Uh, yea when the coin has no real value to folks and is just a speculative bubble or a speculative hedge... thats what happens. Not my cup of tea at least. As I've said, I normally leave the altcoin stuff alone except for the rare novel idea, or someone pulling me in for an opinion in one way or another.
What happened with bitcoin was unique and non-replicable because it started its coin minting by generating zero-priced coins. So from zero price it could only go upwards, despite new coins being added to the monetary base (inflationary effect).
Bitcoin's inflation has hampered it much later in its life, like what's happening right now (3600 BTC x 650$ = 2.34mn USD required every day to keep price steady). This is the only barrier to the price getting to five digits right now.
Altcoins are different because they start with some expectation from the start. They have an initial value per coin that can't be kept steady. For example, we launch a coin today, 1000 coins are mined and it is listed in the exchange for 0.01... Second day we get to 2000 coins... so with the price being steady at 0.01, there is a +10 BTC requirement to absorb the new +1000 coins. Otherwise the price of all 2000 coins crumbles.

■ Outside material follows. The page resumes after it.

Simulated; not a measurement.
{"formula": "V3(PO4)4", "space_group": "P2_1/c", "property": "relaxed structure and formation energy", "method": {"name": "r²SCAN+U (U = 1 eV on V)", "program": "dft", "known_error": "On oxides and halides with a U in our tests, it missed measured formation enthalpies by 0.03 eV per atom and volumes by 1% on average. Its competing phases and elements may have used any of our builds. Put on one zero, their energies agreed within 0.13 meV per atom in nine of ten, but about one magnetic run in fifty ended in another state."}, "notes": ["A learned potential took the relaxation's first steps, and DFT finished it. No distortion of lower symmetry was looked for, except any that an order of spins or orbitals brings, so the crystal may be unstable against one.", "The hull is built from a list of measured and predicted phases of these elements, in the same method. Most of those were relaxed by a learned potential and then loosely by DFT, which in a few left the potential's cell as it was.", "The energies of the metals with a U, and of O₂, F₂ and Cl₂, each have a shift that is fitted to measured formation enthalpies.", "A label such as V1 counts that element's sites, in the structure's order.", "The formation energy is relative to V's fitted energy, black P (measured enthalpies usually start from red P or else from white P, which lies higher) and O₂'s fitted energy.", "The relaxed crystal is itself among the listed phases, one from the Materials Project.", "In our tests on six oxides and oxyhalides of Ti or V with one d electron, the gap in r²SCAN with a U was 0.1 to 0.7 eV too narrow in three, but about 0.8 too wide in the three whose measured gaps are only 0.1 to 0.2 eV.", "r²SCAN+U can choose the wrong magnetic order, or give one to a crystal that really has none.", "A U can give moments to a compound with one d electron that really has none, as it does the metal SrVO₃, and VO₂, whose ions really pair."], "caution": "Some of these results are doubtful; see the notes after them.", "structure": {"cell": {"a": 8.216, "b": 5.053, "c": 15.248, "beta": 114.4}, "sites": [["V", "2a", 0, 0, 0], ["V", "4e", 0.3197, 0.1026, 0.3028], ["P", "4e", 0.0312, 0.5027, 0.1461], ["P", "4e", 0.4289, 0.074, 0.1184], ["O", "4e", 0.0285, 0.7034, 0.935], ["O", "4e", 0.0633, 0.7241, 0.6146], ["O", "4e", 0.1247, 0.0157, 0.3208], ["O", "4e", 0.1987, 0.0836, 0.7318], ["O", "4e", 0.2467, 0.0999, 0.0351], ["O", "4e", 0.41, 0.0415, 0.2153], ["O", "4e", 0.4528, 0.6934, 0.8768], ["O", "4e", 0.4844, 0.1866, 0.8949]], "relaxed_in": "r²SCAN+U (U = 1 eV on V)", "before_relaxation": {"source": "a calculated one from the Materials Project", "space_group": "P2_1/c", "cell": {"a": 8.214, "b": 5.054, "c": 15.145, "beta": 114.31}, "sites": [["V", "2a", 0, 0, 0], ["V", "4e", 0.3206, 0.1059, 0.3038], ["P", "4e", 0.0323, 0.5043, 0.147], ["P", "4e", 0.4283, 0.0779, 0.1172], ["O", "4e", 0.0259, 0.7021, 0.934], ["O", "4e", 0.0645, 0.7235, 0.6152], ["O", "4e", 0.1237, 0.0157, 0.3203], ["O", "4e", 0.1994, 0.0805, 0.7333], ["O", "4e", 0.2465, 0.1003, 0.0337], ["O", "4e", 0.4104, 0.0459, 0.2148], ["O", "4e", 0.4552, 0.6881, 0.8783], ["O", "4e", 0.4838, 0.1808, 0.8962]]}}, "values": {"formation_energy_eV_per_atom": -2.448, "energy_above_hull_meV_per_atom": 23, "band_gap_eV": 0.91, "gap_is_direct": false, "least_direct_gap_eV": 1.1, "density_g_per_cm3": 3.07, "volume_Å3_per_atom": 12.53, "magnetic_order": "ferromagnetic", "kind_of_order_is_decided_in_this_method": true, "net_moment_μB_per_formula_unit": 3.0, "dimensions_of_bonding": 3, "is_polar": false, "nearest_neighbours_Å": {"P–O": 1.51, "V–O": 1.79}, "neighbours": {"V1": "6 O (2 at 1.86, 2 at 1.94 and 2 at 1.96 Å) [VO₆ octahedron]", "V2": "5 O at 1.79 to 1.95 Å [VO₅ trigonal bipyramid]", "P1 and P2": "4 O at 1.51 to 1.56 Å", "O1, O2, O3, O4, O5, O6, O7 and O8": "1 P at 1.51 to 1.56 Å and 1 V at 1.79 to 1.96 Å (P–O–V 129 to 165°)"}, "lowest_mixture_of_other_formulas": [{"formula": "VP2O7", "space_group": "P-1", "share_of_atoms": 0.435, "formation_energy_eV_per_atom": -2.462, "structure_is_from": "Alexandria"}, {"formula": "VO(PO4)", "space_group": "P4/n", "share_of_atoms": 0.304, "formation_energy_eV_per_atom": -2.397, "structure_is_from": "the Materials Project"}, {"formula": "VPO4", "space_group": "Cmcm", "share_of_atoms": 0.261, "formation_energy_eV_per_atom": -2.574, "structure_is_from": "the Materials Project"}], "energy_above_that_mixture_meV_per_atom": 23}, "notes_on_the_results": {"notes": ["Through its 6 O, V1 shares corners with 6 P. Through its 5 O, V2 shares corners with 5 P. Through its 4 O, each P shares corners with 4 V.", "Learned potentials relaxed some other structures of this formula and put them higher, and DFT didn't calculate them. The nearest is in space group P2_1, and is estimated to lie about 115 meV per atom higher.", "Occupations of the d shells' natural orbitals, out of 1 for each spin, with U = 1 eV on V: V1, majority 0.98, 0.32, 0.28, 0.23, 0.22 and minority 0.28, 0.26, 0.18, 0.17, 0.10; V2, majority 0.98, 0.31, 0.28, 0.25, 0.22 and minority 0.28, 0.25, 0.21, 0.18, 0.11.", "The electrons with a U may settle in several states, and this is the lowest that a search found in this cell.", "The band gap is indirect, from the zone-boundary point k = (0.5, 0.5, 0) to Γ. Both edges of the gap belong to the majority spin. The least direct gap within one spin lies at the zone-boundary point k = (0.5, 0.5, 0). Here k is in the reciprocal axes of the conventional cell."]}, "run_times": {"relaxation_and_ground_state": ["The learned potential PET-OMat, first guess at the structure, which DFT may not use (46 atoms): 19 s on 4 vCPUs (AMD EPYC).", "r²SCAN+U single point, 3 runs (46 atoms, spin-polarised): from 50 s (18 k-points) to 2.3 min (96 k-points) on 4 vCPUs, summing to 4.0 min.", "r²SCAN+U single point, 5 runs (46 atoms, spin-polarised): from 8 s (12 k-points, light settings) to 5.0 min (80 k-points) on 16 vCPUs, summing to 6.4 min.", "r²SCAN+U single point (46 atoms, 80 k-points, spin-polarised): 4 s on one H100 GPU.", "r²SCAN+U search for the lowest filling of the orbitals, 2 runs (46 atoms, 6 k-points, spin-polarised, light settings): 75 s to 3.3 min each on 4 vCPUs (Intel Xeon).", "r²SCAN+U relaxation (46 atoms, 36 k-points, spin-polarised, 9 steps): 7 s on one H100 GPU.", "r²SCAN+U single point, 22 runs: from 14 s (46 atoms, 36 k-points, light settings) to 92 s (92 atoms, 40 k-points, spin-polarised) on 16 vCPUs (AMD EPYC), summing to 12 min.", "r²SCAN+U single point with band energies (46 atoms, 80 k-points, bands at 101 k-points, spin-polarised): 99 s on 16 vCPUs (Intel Xeon).", "r²SCAN+U single point with band energies (46 atoms, 80 k-points, bands at 36 k-points, spin-polarised): 5 s on one H100 GPU.", "r²SCAN+U single point with band energies (46 atoms, 80 k-points, bands at 10 k-points, spin-polarised): 3.4 min on 4 vCPUs (Intel Xeon Platinum 8488C).", "Together these used 6.2 vCPU-hours and 16 s of an H100."]}}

Even cryptonote-based coins have extremely bad inflation right now. Their price went up too fast and it wasn't sustainable given the inflation rate (so they crashed back down). Hundreds of BTCs per day are required just to keep CN-based coin prices steady. So real-life value and application cannot overcome the inflation issue. Investors simply don't have that type of money to throw in, every day. Nor can one wait 3-4 years for the inflation to get better and then buy. By that time the coin will be perceived as dead so there's no way one would seriously consider it. So it's a problem for altcoins on how to distribute the monetary base in a way that is fair, that does not kill the price (and the coin) through inflation and also preserves the PoW to future-proof levels.